Gradtuity - Dylan Norquist

Gradtuity is a tensor autograd engine I built from scratch to understand what PyTorch is doing under the hood. It exposes a minimal PyTorch-like API (Tensor, Module, Linear, Conv2d, MaxPool2d, MLP, CNN), but everything below that surface is mine: GPU memory via raw CUDA (ctypes + libcudart.so), forward and backward kernels written in Triton, and an autograd engine that walks the op graph in reverse topological order on backward().

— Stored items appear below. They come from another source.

Relaxed structures from a DFT study of Ge on La's site next to a vacancy of O in La2O3 (P-3m1)

They can include metastable forms and reference structures, such as a clean host or a free molecule. Learned potentials proposed many of the starting structures, and made any amorphous part.

A periodic cell (GeLa47O71, charge +3), relaxed in HSE06:
119
Lattice="0 13.5758 0 11.757 -6.7879 0 0 -6.7879 -12.2783" pbc="T T T"
O 9.889 -8.038 -11.476
O 0.022 -4.41 -11.477
O 5.761 -1.156 -11.492
O 1.791 -1.015 -11.534
O 0.094 2.176 -11.487
O 3.724 2.168 -11.463
O 5.868 -7.891 -11.356
O 7.893 -4.553 -11.42
O 3.899 -4.373 -11.42
O 1.951 5.648 -11.384
O 9.806 -1.166 -11.323
O 7.835 2.265 -11.346
La 9.818 -5.765 -10.79
La 7.76 -2.254 -10.814
La 9.82 1.16 -10.768
La 0.03 4.462 -10.769
La 3.907 4.501 -10.761
La 7.832 -9.028 -10.748
La 1.987 -5.644 -10.735
La 5.849 -5.608 -10.748
La 3.865 -2.184 -10.655
La 5.82 1.137 -10.749
La 11.713 -9.103 -10.475
La 1.918 1.155 -10.383
O 8.003 -6.838 -9.301
O 3.888 -6.686 -9.265
O 3.836 -0.064 -9.309
O 5.774 3.35 -9.262
O 9.895 -10.249 -9.189
O 11.718 -6.87 -9.223
O 1.965 -3.273 -9.225
O 5.924 -3.277 -9.242
O 7.813 -0.057 -9.228
O 1.858 3.38 -9.213
O 9.879 -3.416 -9.147
O 0.006 6.849 -9.148
La 9.834 -1.139 -7.948
La 3.954 -4.518 -7.7
La 7.93 -4.475 -7.681
La 5.971 -1.155 -7.666
La 7.818 2.231 -7.699
La 5.863 5.667 -7.726
La 9.785 -7.931 -7.641
La 11.706 -4.473 -7.609
La 1.965 -1.206 -7.574
La 3.938 2.304 -7.649
La 1.91 5.687 -7.612
La 11.731 2.155 -7.541
O 5.953 -5.631 -7.142
O 1.954 1.106 -7.125
O 5.87 1.109 -7.073
O 7.82 4.501 -7.094
O 11.741 -9.152 -6.953
O 9.796 -5.69 -7
O 3.975 -2.242 -7.03
O 3.876 4.577 -7.045
O 1.997 7.932 -6.977
O 8.027 -2.169 -6.916
O 11.671 -2.187 -6.895
O 9.745 1.014 -6.918
O 3.972 -4.487 -5.305
O 7.932 -4.447 -5.257
O 3.94 2.293 -5.302
O 7.757 2.308 -5.258
O 5.891 5.646 -5.338
O 9.789 -7.965 -5.203
O 11.743 -4.567 -5.249
O 1.965 -1.237 -5.19
O 5.948 -1.147 -5.248
O 1.961 5.678 -5.097
O 0.024 8.903 -5.014
La 5.951 -5.631 -4.639
La 4.004 -2.266 -4.579
La 1.992 1.092 -4.613
La 5.838 1.11 -4.581
La 3.952 4.537 -4.555
La 7.793 4.56 -4.607
La 11.746 -9.103 -4.539
La 9.802 -5.684 -4.547
La 7.875 -2.253 -4.515
La 9.658 1.23 -4.526
La 2.164 7.935 -4.498
La 0.149 4.372 -4.419
O 10.055 -1.007 -4.133
O 1.966 2.985 -3.214
O 4.299 7.014 -3.224
O 5.924 -3.369 -3.118
O 3.936 0.02 -3.076
O 7.796 6.793 -3.061
O 0.003 -0.004 -3
O 7.612 0.125 -3.011
O 9.812 3.351 -3.039
O 5.738 3.499 -3.014
O 2.011 10.091 -2.955
O 9.836 -3.617 -2.902
O 1.793 7.339 -1.658
La 9.746 -1.222 -1.633
La 1.985 -1.142 -1.552
La 0.037 2.192 -1.596
La 3.832 2.326 -1.587
La 5.813 5.734 -1.629
La 3.925 9.001 -1.588
La 0 9.103 -1.564
La 7.86 -4.546 -1.53
La 5.853 -1.072 -1.539
La 7.794 2.25 -1.546
O 0.398 4.837 -1.545
La 9.777 5.644 -1.529
O 3.416 4.823 -1.162
O 9.855 1.043 -1.062
Ge 1.868 5.683 -1.044
O 3.936 -2.302 -0.89
O 7.824 -2.249 -0.915
O 7.79 4.548 -0.927
O 0.001 11.278 -0.9
O 9.811 -5.71 -0.842
O 1.993 1.091 -0.843
O 5.803 1.196 -0.847
O 5.871 7.962 -0.837

A periodic cell (GeLa47O71, charge +1), relaxed in HSE06:
119
Lattice="0 13.5758 0 11.757 -6.7879 0 0 -6.7879 -12.2783" pbc="T T T"
O 5.925 -7.952 -11.432
O 9.815 -7.902 -11.371
Ge 1.882 -5.603 -11.376
O 3.593 -4.812 -11.373
O 7.806 -4.549 -11.378
O 5.842 -1.165 -11.37
O 9.757 -1.172 -11.445
O 1.984 -1.061 -11.448
O 7.835 2.24 -11.366
O 0.004 2.326 -11.364
O 3.925 2.304 -11.382
O 2.047 6.095 -11.377
La 7.817 -2.286 -10.756
La 7.859 -9.063 -10.745
La 5.805 -5.71 -10.716
La 9.799 -5.63 -10.735
La 3.836 -2.331 -10.715
La 5.859 1.118 -10.732
La 1.967 1.174 -10.75
La 0.024 4.647 -10.716
La 3.922 4.614 -10.728
La 0.066 -2.173 -10.649
La 9.759 1.045 -10.641
O 10.069 -10.33 -9.405
O 5.736 -3.498 -9.283
O 0.011 -0.063 -9.291
O 7.9 0.027 -9.271
O 1.978 3.587 -9.308
O 7.827 -6.802 -9.194
O 9.803 -3.385 -9.201
O 1.956 -2.997 -9.177
O 11.412 -0.154 -9.165
O 3.932 -0.008 -9.2
O 5.883 3.38 -9.187
O 4.224 -6.96 -9.089
La 2.016 5.682 -7.755
La 9.816 -7.902 -7.692
La 3.939 -4.556 -7.73
La 7.823 -4.542 -7.706
La 11.735 -4.464 -7.71
La 1.976 -1.126 -7.691
La 5.831 -1.143 -7.689
La 9.787 -1.138 -7.687
La 7.821 2.225 -7.665
La 3.958 2.29 -7.711
La 5.911 5.652 -7.68
La 0.009 9.034 -7.737
O 9.812 -5.654 -7.072
O 7.767 -2.286 -7.067
O 1.946 1.217 -7.095
O 7.927 4.463 -7.062
O 1.969 7.935 -7.1
O 11.732 -9.069 -7.024
O 5.89 -5.636 -6.981
O 3.94 -2.295 -7.002
O 5.889 1.113 -7.034
O 9.789 1.165 -6.998
O 0.042 4.536 -7.037
O 3.924 4.513 -7.002
O 9.79 -7.913 -5.28
O 7.844 -4.521 -5.259
O 3.936 2.257 -5.265
O 1.989 5.698 -5.299
O 3.92 -4.55 -5.232
O 11.742 -4.502 -5.234
O 1.964 -1.109 -5.238
O 5.867 -1.131 -5.237
O 9.778 -1.133 -5.232
O 7.832 2.252 -5.214
O 5.936 5.653 -5.189
O 0.015 9.021 -5.235
La 1.969 1.155 -4.678
La 0.036 4.585 -4.652
La 11.752 -9.065 -4.615
La 9.778 -5.674 -4.636
La 5.89 -5.645 -4.577
La 3.916 -2.285 -4.601
La 7.821 -2.267 -4.595
La 5.875 1.121 -4.58
La 9.805 1.128 -4.584
La 3.926 4.539 -4.604
La 7.878 4.504 -4.582
La 1.972 7.919 -4.6
O 11.714 -6.77 -3.099
O 5.885 -3.387 -3.057
O 3.895 0.039 -3.058
O 1.95 3.435 -3.129
O 9.839 3.442 -3.07
O 1.958 10.233 -3.069
O 9.806 -3.415 -3.037
O 7.811 -0.014 -3.026
O 5.839 3.346 -3.037
O 0.021 6.687 -3.036
O 3.898 6.737 -3.029
O 7.969 6.85 -3.007
La 11.705 -4.487 -1.872
La 1.979 -1.111 -1.65
La 5.906 -1.145 -1.558
La 3.928 2.243 -1.634
La 7.883 -4.554 -1.508
La 9.836 -1.149 -1.516
La 7.817 2.24 -1.532
La 5.842 5.629 -1.523
La 1.956 5.654 -1.55
La 9.81 5.689 -1.548
La 0.007 9.106 -1.522
La 3.93 9.069 -1.534
O 1.86 1.198 -1.004
O 7.872 -2.281 -0.883
O 3.881 -2.228 -0.889
O 5.834 1.139 -0.868
O 9.816 1.14 -0.897
O 3.906 4.441 -0.856
O 7.822 4.515 -0.915
O 5.882 7.903 -0.893
O 1.953 7.955 -0.906
O 0.076 11.378 -0.859
O 9.963 -5.571 -0.762
O 0.015 4.365 -0.78

A periodic cell (GeLa47O71, charge -1), relaxed in HSE06:
119
Lattice="0 13.5758 0 11.757 -6.7879 0 0 -6.7879 -12.2783" pbc="T T T"
O 9.775 -7.866 -11.461
O 8.01 -4.602 -11.53
O 11.751 -11.389 -11.37
O 5.927 -7.894 -11.388
O 3.948 -4.539 -11.378
O 1.966 -1.162 -11.417
O 5.849 -1.107 -11.382
O 9.757 -1.138 -11.351
O 3.816 2.239 -11.441
O 7.813 2.244 -11.378
O 2.008 5.657 -11.341
La 5.952 -5.64 -10.755
La 7.852 -9.055 -10.736
La 11.742 -9.093 -10.715
La 1.984 -5.664 -10.725
La 3.922 -2.272 -10.723
La 7.821 -2.298 -10.719
La 1.934 1.07 -10.74
La 5.811 1.143 -10.745
La 9.776 1.111 -10.732
La 3.954 4.523 -10.702
La 0.007 4.587 -10.747
La 9.81 -5.707 -10.578
O 0.004 2.281 -10.404
O 9.795 -10.147 -9.255
O 7.883 -6.729 -9.262
O 5.969 -3.435 -9.286
O 3.87 0.033 -9.286
O 5.838 3.395 -9.25
O 11.737 -7.11 -9.16
O 3.985 -6.78 -9.175
O 1.953 -3.401 -9.23
O 7.793 -0.011 -9.164
O 11.751 -0.037 -9.213
O 9.511 -3.282 -9.094
O 2.217 3.547 -9.067
La 0.016 2.288 -7.775
La 3.932 -4.546 -7.684
La 7.869 -4.484 -7.668
La 1.926 -1.168 -7.683
La 5.904 -1.087 -7.675
La 9.766 -1.136 -7.687
La 3.876 2.322 -7.7
La 7.815 2.26 -7.704
La 1.981 5.648 -7.687
La 5.872 5.696 -7.667
La 0.012 9.013 -7.684
La 9.863 -7.968 -7.65
O 9.849 -5.665 -7.081
O 3.96 -2.258 -7.087
O 11.749 -2.286 -7.065
O 1.923 1.131 -7.085
O 9.775 1.152 -7.055
O 7.829 4.537 -7.066
O 5.903 -5.638 -7.012
O 5.84 1.156 -7.047
O 3.958 4.573 -6.955
O 1.978 7.929 -7.04
O 0.017 -2.34 -6.948
O 7.8 -2.234 -6.947
O 3.923 -4.543 -5.271
O 1.938 -1.125 -5.27
O 7.81 2.245 -5.296
O 0.002 9.011 -5.287
O 9.854 -7.926 -5.23
O 7.891 -4.514 -5.222
O 5.947 -1.054 -5.209
O 9.808 -1.098 -5.229
O 0.004 2.256 -5.234
O 3.878 2.296 -5.242
O 1.943 5.682 -5.23
O 5.847 5.7 -5.213
La 9.834 -5.686 -4.596
La 5.896 -5.622 -4.574
La 7.854 -2.261 -4.571
La 11.754 -2.282 -4.602
La 3.946 -2.245 -4.602
La 1.941 1.107 -4.601
La 5.826 1.185 -4.609
La 9.774 1.189 -4.575
La 7.84 4.543 -4.604
La 3.897 4.567 -4.573
La 0.038 -2.341 -4.491
La 1.96 7.957 -4.535
O 9.438 3.504 -3.158
O 2.329 10.408 -3.158
O 5.905 -3.377 -3.106
O 0.02 -0.02 -3.076
O 3.966 0.059 -3.093
O 7.787 6.829 -3.075
O 9.833 -3.362 -3.039
O 1.949 3.405 -3.035
O 5.927 3.363 -3.046
O 0.008 6.545 -2.967
O 3.842 6.814 -3.031
O 8.049 0.101 -2.918
Ge 11.742 1.502 -1.841
La 7.813 -4.566 -1.55
La 9.835 -1.244 -1.571
La 3.923 2.232 -1.551
La 7.828 2.331 -1.64
La 3.809 9.085 -1.572
La 1.953 -1.204 -1.524
La 5.894 -1.127 -1.537
La 0.004 2.188 -1.537
La 1.937 5.569 -1.539
La 9.818 5.572 -1.525
La 5.865 5.683 -1.541
O 1.708 7.934 -0.952
O 9.776 -5.695 -0.897
O 7.831 -2.301 -0.899
O 1.98 1.105 -0.881
O 5.901 1.144 -0.906
O 3.936 4.502 -0.894
O 7.788 4.545 -0.86
O 5.817 7.949 -0.905
O 11.755 -2.365 -0.842
O 3.98 -2.253 -0.849
O 0.006 11.422 -0.788

A periodic cell (GeLa47O71, charge +3), relaxed in DD-r2SCAN (22.5% exact exchange):
119
Lattice="0 13.59 0 11.7693 -6.795 0 0 -6.795 -12.2225" pbc="T T T"
O 1.794 -1.009 -11.476
O 9.887 -8.034 -11.417
O 7.892 -4.555 -11.368
O 0.011 -4.406 -11.421
O 3.897 -4.381 -11.353
O 5.757 -1.166 -11.428
O 0.096 2.182 -11.433
O 3.725 2.169 -11.395
O 5.867 -7.902 -11.289
O 9.809 -1.16 -11.267
O 7.833 2.27 -11.288
O 1.943 5.658 -11.329
La 7.768 -2.257 -10.754
La 7.833 -9.04 -10.683
La 9.824 -5.753 -10.735
La 1.973 -5.648 -10.674
La 5.856 -5.618 -10.683
La 5.826 1.132 -10.682
La 9.821 1.165 -10.712
La 0.021 4.475 -10.715
La 3.898 4.511 -10.696
La 3.862 -2.19 -10.6
La 11.716 -9.102 -10.438
La 1.916 1.16 -10.328
O 11.721 -6.866 -9.175
O 7.985 -6.821 -9.249
O 3.873 -6.717 -9.209
O 1.947 -3.288 -9.174
O 5.925 -3.292 -9.189
O 3.844 -0.068 -9.248
O 7.808 -0.049 -9.192
O 1.862 3.399 -9.166
O 5.789 3.353 -9.203
O 9.886 -10.246 -9.148
O 9.874 -3.429 -9.129
O 0.001 6.864 -9.12
La 9.837 -1.132 -7.905
La 3.946 -4.524 -7.666
La 7.921 -4.484 -7.654
La 7.815 2.24 -7.669
La 5.859 5.67 -7.691
La 9.788 -7.935 -7.607
La 11.708 -4.481 -7.581
La 5.962 -1.156 -7.629
La 3.937 2.306 -7.614
La 1.912 5.691 -7.587
La 1.958 -1.205 -7.542
La 11.741 2.166 -7.51
O 5.945 -5.639 -7.108
O 1.946 1.11 -7.101
O 7.823 4.509 -7.061
O 9.795 -5.691 -6.968
O 3.967 -2.248 -6.997
O 5.868 1.108 -7.035
O 3.873 4.577 -7.007
O 11.743 -9.157 -6.919
O 8.028 -2.167 -6.888
O 11.672 -2.192 -6.875
O 9.75 1.021 -6.893
O 1.988 7.942 -6.945
O 3.966 -4.494 -5.272
O 3.936 2.292 -5.268
O 5.887 5.648 -5.302
O 9.791 -7.967 -5.172
O 11.746 -4.571 -5.222
O 7.926 -4.448 -5.225
O 1.961 -1.235 -5.16
O 5.943 -1.153 -5.208
O 7.754 2.31 -5.227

The hardest part wasn't the math or the kernels. It was the memory plumbing. PyTorch lets you forget that "a tensor on the GPU" is really a pointer into an opaque allocator with reference-counted lifetimes. Once you do it yourself with cudaMalloc / cudaFree and have to track who owns what across graph nodes, the elegance of requires_grad stops feeling like magic and starts feeling like engineering.

flowchart TB
    subgraph api [Public API]
        Tensor
        Module
        functional
    end
    subgraph core [Core]
        tensor_impl[Tensor + autograd]
        nn_layers[Linear, Conv2d, etc.]
    end
    subgraph kernels [Triton Kernels]
        matmul
        elemwise
        conv_pool
        reduce_optim
    end
    subgraph cuda [GPU]
        cuda_mem[cuda_mem: malloc, copy]
    end
    api --> core
    core --> kernels
    kernels --> cuda

What's next: more optimizers (SGD only right now), better convolution kernels, and a benchmark suite that actually compares against PyTorch on equal hardware.